Nothing in the records should change; write them all out exactly.

#### Study material

Computed values

golden rule with model ε(q) on k·p from HSE with spin-orbit coupling, exact exchange interpolated by composition gives GaIn3As4 deformed to +1.3% strain a log10 of the direct electron Auger coefficient C_n of -27.21 cm⁶/s and a log10 of the direct hole Auger coefficient C_p of -27.62 cm⁶/s. Measurements on Ti on GaP find a Schottky barrier for electrons of 1.12 eV (300 K, n-type). r2SCAN gives the Ti contact on (110)-oriented GaP an electron barrier height of 1.40 eV. r2SCAN+rVV10 gives monoclinic PbThI6 [#11] a net magnetic moment μ of 0.00 Bohr magnetons per atom. r²SCAN predicts that SrBeO2 [I-42d] has a density of 4.75 g/cm³, an E_hull (compound itself excluded from the hull) of 179 meV per atom and an E_coh per atom of 5.62 eV/atom. r²SCAN gives a (110) slab of tetragonal BaPtSi3 [#107] (different surface termination) a γ_surf of 0.91 J m⁻². r²SCAN gives orthorhombic LaNdPt2InSnGe2 [#71] a density of 9.71 g/cm³ and a total DOS at the Fermi energy of 0.351 per eV per atom. r²SCAN gives monoclinic CsLiWO4 [#14] a volume per atom of 19.1 A^3/atom. r2SCAN+rVV10 predicts that trigonal SrTiTeO6 [#149] has an enthalpy of formation of -2.51 eV/atom. r²SCAN predicts that a (11-20) slab of hexagonal Zr5CuSb3 [#193] has a work function of 4.01 eV. r2SCAN predicts that GaSb doped to 10^20.02 cm⁻³ with zinc, grown at 700 °C in 10^−1 bar of hydrogen with the anion chemical potential a fraction 0.65 of the way from the anion-poor to the anion-rich limit, and subsequently annealed at 400 °C has a log10 of the hole concentration in cm⁻³ of 20.02, an acceptor ionization energy of 0.0106 eV and a supersaturation (μ − μ_sat) of -0.562 eV. PBE gives a (10-10) slab of hexagonal BaCuSb [#194] a γ_surf of 0.53 J m⁻². r²SCAN predicts that triclinic K2Zn2BeO4 [#2] has an enthalpy of formation of -1.85 eV/atom.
We ran DFT-r2SCAN on wurtzite gallium phosphide in P6_3mc and found that its computed bandgap is 1.81 eV. As measured, GaP (P63mc) has a band gap of 2.19 eV (nanostructure, film, 10 K, photoluminescence excitation).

Simulation summary

crystal	symmetry	case	functional	remark	γ_surf [J/m²]	observed
PdP2(100) surface	C2/c, monoclinic	11.8 Å thick	r2SCAN	-	1.13	-
PdAu(11-20) surface	R-3m, rhombohedral	9.9 Å thick	EAM (force field)	-	1.43	-
CuO(101) surface	P42/mmc, tetragonal	10.3 Å thick	r2SCAN	doubtful: it includes the strain energy of another functional's geometry	0.84	-
SiC(11-20) surface	P-6m2, hexagonal	9.3 Å thick	PET-OMat-S (machine-learned potential)	-	2.09	SiC (hexagonal, P63mc): mean surface energy = 3 J/m²
HfWN2(11-20) surface	P-6m2, hexagonal	5.8 Å thick	PET-OMat-S (machine-learned potential)	-	1.94	-
Pt3Se4Te2	C2/m	(100) surface, 13.4 Å film	MACE-MPA-0 (machine-learned potential)	-	0.62	-
ordered Al0.5In0.5N(110) surface	P4/mmm, tetragonal	6.6 Å thick	revTPSS	doubtful: it includes the strain energy of another functional's geometry	0.73	-
FeB-type MnB(001) surface	Pnma, orthorhombic	4.1 Å thick	LDA	doubtful: it includes the strain energy of another functional's geometry	3.99	-
rutile HfO2(100) surface	-	12.0 Å thick	LDA	doubtful: it includes the strain energy of another functional's geometry	1.63	-
PtInGa	F-43m	(110) surface, 10.9 Å film	revPBE	doubtful: it includes the strain energy of another functional's geometry	0.75	-
Sn2GeSeTe2(010) surface	P21/m, monoclinic	6.5 Å thick	SevenNet-0 (machine-learned potential)	-	0.23	-
antifluorite Li2Se(111) surface	Fm-3m, cubic	6.9 Å thick	PET-MAD-S 1.6 (machine-learned potential)	-	0.35	-
YRu2P2(100) surface	I4/mmm, tetragonal	6.0 Å thick	MACE-MPA-0 (machine-learned potential)	-	1.67	-
SrSi2(11-20) surface	R-3m, rhombohedral	7.8 Å thick	PET-MAD-S 1.6 (machine-learned potential)	-	0.99	-
Sr2ZrTiO6	I4/m	(100) surface, 11.2 Å film	PBE	doubtful: it includes the strain energy of another functional's geometry	0.98	-
HfZrCN(11-20) surface	R3m, rhombohedral	9.8 Å thick	PBE	-	3.07	-
Pb6S5Se	C2/m	(100) surface, 19.2 Å film	r2SCAN	doubtful: it includes the strain energy of another functional's geometry	0.45	-
Ti2CuAl3(010) surface	Cm, monoclinic	7.7 Å thick	SevenNet-0 (machine-learned potential)	-	1.56	-
CaNi2Si(10-10) surface	P63/mmc, hexagonal	6.8 Å thick	PBEsol	-	1.86	-
Ta3Ge4Si2(001) surface	C222, orthorhombic	6.7 Å thick	r2SCAN	doubtful: it includes the strain energy of another functional's geometry	1.90	-
Ni2Ge(001) surface	Pnma, orthorhombic	14.5 Å thick	LDA	doubtful: it includes the strain energy of another functional's geometry	2.37	-
half-Heusler MnCoSb(110) surface	-	6.2 Å thick	PBE	-	1.39	-
EuGe2-type CaSi2(11-20) surface	-	9.7 Å thick	MACE-MPA-0 (machine-learned potential)	-	0.80	-
InBP2(11-20) surface	R3m, rhombohedral	5.4 Å thick	PET-OMat-S (machine-learned potential)	-	0.14	-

########

- **Answer section**
Computed values

golden rule with model ε(q) on k·p from HSE with spin-orbit coupling, exact exchange interpolated by composition gives GaIn3As4 deformed to +1.3% strain a log10 of the direct electron Auger coefficient C_n of -27.21 cm⁶/s and a log10 of the direct hole Auger coefficient C_p of -27.62 cm⁶/s. Measurements on Ti on GaP find a Schottky barrier for electrons of 1.12 eV (300 K, n-type). r2SCAN gives the Ti contact on (110)-oriented GaP an electron barrier height of 1.40 eV. r2SCAN+rVV10 gives monoclinic PbThI6 [#11] a net magnetic moment μ of 0.00 Bohr magnetons per atom. r²SCAN predicts that SrBeO2 [I-42d] has a density of 4.75 g/cm³, an E_hull (compound itself excluded from the hull) of 179 meV per atom and an E_coh per atom of 5.62 eV/atom. r²SCAN gives a (110) slab of tetragonal BaPtSi3 [#107] (different surface termination) a γ_surf of 0.91 J m⁻². r²SCAN gives orthorhombic LaNdPt2InSnGe2 [#71] a density of 9.71 g/cm³ and a total DOS at the Fermi energy of 0.351 per eV per atom. r²SCAN gives monoclinic CsLiWO4 [#14] a volume per atom of 19.1 A^3/atom. r2SCAN+rVV10 predicts that trigonal SrTiTeO6 [#149] has an enthalpy of formation of -2.51 eV/atom. r²SCAN predicts that a (11-20) slab of hexagonal Zr5CuSb3 [#193] has a work function of 4.01 eV. r2SCAN predicts that GaSb doped to 10^20.02 cm⁻³ with zinc, grown at 700 °C in 10^−1 bar of hydrogen with the anion chemical potential a fraction 0.65 of the way from the anion-poor to the anion-rich limit, and subsequently annealed at 400 °C has a log10 of the hole concentration in cm⁻³ of 20.02, an acceptor ionization energy of 0.0106 eV and a supersaturation (μ − μ_sat) of -0.562 eV. PBE gives a (10-10) slab of hexagonal BaCuSb [#194] a γ_surf of 0.53 J m⁻². r²SCAN predicts that triclinic K2Zn2BeO4 [#2] has an enthalpy of formation of -1.85 eV/atom.
We ran DFT-r2SCAN on wurtzite gallium phosphide in P6_3mc and found that its computed bandgap is 1.81 eV. As measured, GaP (P63mc) has a band gap of 2.19 eV (nanostructure, film, 10 K, photoluminescence excitation).

Simulation summary

crystal	symmetry	case	functional	remark	γ_surf [J/m²]	observed
PdP2(100) surface	C2/c, monoclinic	11.8 Å thick	r2SCAN	-	1.13	-
PdAu(11-20) surface	R-3m, rhombohedral	9.9 Å thick	EAM (force field)	-	1.43	-
CuO(101) surface	P42/mmc, tetragonal	10.3 Å thick	r2SCAN	doubtful: it includes the strain energy of another functional's geometry	0.84	-
SiC(11-20) surface	P-6m2, hexagonal	9.3 Å thick	PET-OMat-S (machine-learned potential)	-	2.09	SiC (hexagonal, P63mc): mean surface energy = 3 J/m²
HfWN2(11-20) surface	P-6m2, hexagonal	5.8 Å thick	PET-OMat-S (machine-learned potential)	-	1.94	-
Pt3Se4Te2	C2/m	(100) surface, 13.4 Å film	MACE-MPA-0 (machine-learned potential)	-	0.62	-
ordered Al0.5In0.5N(110) surface	P4/mmm, tetragonal	6.6 Å thick	revTPSS	doubtful: it includes the strain energy of another functional's geometry	0.73	-
FeB-type MnB(001) surface	Pnma, orthorhombic	4.1 Å thick	LDA	doubtful: it includes the strain energy of another functional's geometry	3.99	-
rutile HfO2(100) surface	-	12.0 Å thick	LDA	doubtful: it includes the strain energy of another functional's geometry	1.63	-
PtInGa	F-43m	(110) surface, 10.9 Å film	revPBE	doubtful: it includes the strain energy of another functional's geometry	0.75	-
Sn2GeSeTe2(010) surface	P21/m, monoclinic	6.5 Å thick	SevenNet-0 (machine-learned potential)	-	0.23	-
antifluorite Li2Se(111) surface	Fm-3m, cubic	6.9 Å thick	PET-MAD-S 1.6 (machine-learned potential)	-	0.35	-
YRu2P2(100) surface	I4/mmm, tetragonal	6.0 Å thick	MACE-MPA-0 (machine-learned potential)	-	1.67	-
SrSi2(11-20) surface	R-3m, rhombohedral	7.8 Å thick	PET-MAD-S 1.6 (machine-learned potential)	-	0.99	-
Sr2ZrTiO6	I4/m	(100) surface, 11.2 Å film	PBE	doubtful: it includes the strain energy of another functional's geometry	0.98	-
HfZrCN(11-20) surface	R3m, rhombohedral	9.8 Å thick	PBE	-	3.07	-
Pb6S5Se	C2/m	(100) surface, 19.2 Å film	r2SCAN	doubtful: it includes the strain energy of another functional's geometry	0.45	-
Ti2CuAl3(010) surface	Cm, monoclinic	7.7 Å thick	SevenNet-0 (machine-learned potential)	-	1.56	-
CaNi2Si(10-10) surface	P63/mmc, hexagonal	6.8 Å thick	PBEsol	-	1.86	-
Ta3Ge4Si2(001) surface	C222, orthorhombic	6.7 Å thick	r2SCAN	doubtful: it includes the strain energy of another functional's geometry	1.90	-
Ni2Ge(001) surface	Pnma, orthorhombic	14.5 Å thick	LDA	doubtful: it includes the strain energy of another functional's geometry	2.37	-
half-Heusler MnCoSb(110) surface	-	6.2 Å thick	PBE	-	1.39	-
EuGe2-type CaSi2(11-20) surface	-	9.7 Å thick	MACE-MPA-0 (machine-learned potential)	-	0.80	-
InBP2(11-20) surface	R3m, rhombohedral	5.4 Å thick	PET-OMat-S (machine-learned potential)	-	0.14	-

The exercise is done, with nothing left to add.